You seem to think recalling passwords is a good idea--it's not. The desire to recall passwords leads to selecting very few passwords (if not just one) for many identities, which is very insecure.
We should be encouraging people to select passwords that they can't rememeber so that they are then encouraged to generate them with a tool (my favorite being KeePass).
Even though that phrase password is 16 characters long, it has the same entropy as a 9-10 letter long alphanumeric random password (according to KeePass' generator). I agree that it's easier to recall, but it's half as secure as a properly random 16 character one.
I've used Debian's xkcdpass to generat 50 sets of 100 million passwords, then then checked for duplicates. The algorithm uses six words and a large dictionary, but otherwise resembles the xkcd original.
There were no duplicates in any of the 50 sets. (About a week's runtime on a fairly modest Intel processor.)
Given that 100m accounts is a fair fraction of the world's active computer users, that's a pretty good start.

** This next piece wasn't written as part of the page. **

{"compound": "orthorhombic CuCoGaO₄", "space_group": "Imma", "system": "at 600 K", "method": "r²SCAN+U", "cubic-to-harmonic force ratio in percent at classical thermal displacements": 23, "Γ_4ph as a percentage of Γ_total for heat-carrying phonons": 7, "100 × κ_C/(κ_P + κ_C)": 4}
{"compound": "tetragonal BaInAlTe₄", "space_group": "P4/nbm", "system": "at 300 K", "method": "r²SCAN+rVV10", "cubic-to-harmonic force ratio in percent at classical thermal displacements": 20, "Γ_4ph as a percentage of Γ_total for heat-carrying phonons": 8, "100 × κ_C/(κ_P + κ_C)": 4}
{"compound": "α-zinc pyrovanadate", "system": "at 300 K", "method": "DFT-r2SCAN", "cubic-to-harmonic force ratio in percent at classical thermal displacements": 16, "Γ_4ph as a percentage of Γ_total for heat-carrying phonons": 28, "100 × κ_C/(κ_P + κ_C)": 24}
{"compound": "tetragonal TiCr₅Ga₂", "space_group": "P4̄m2", "system": "at 300 K", "method": "DFT-r2SCAN", "cubic-to-harmonic force ratio in percent at classical thermal displacements": 14, "Γ_4ph as a percentage of Γ_total for heat-carrying phonons": 14, "100 × κ_C/(κ_P + κ_C)": 1}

(There are further reasons for finding passwords alone insufficient for security, but at least these are strong, and yet potentially memorable, passwords.)
I consider it a good thing that I currently only know about 3-4 passwords and the rest are just unknown asterisks that get pasted in by my password manager.
We should be encouraging people to select passwords that they can't rememeber so that they are then encouraged to generate them with a tool (my favorite being KeePass).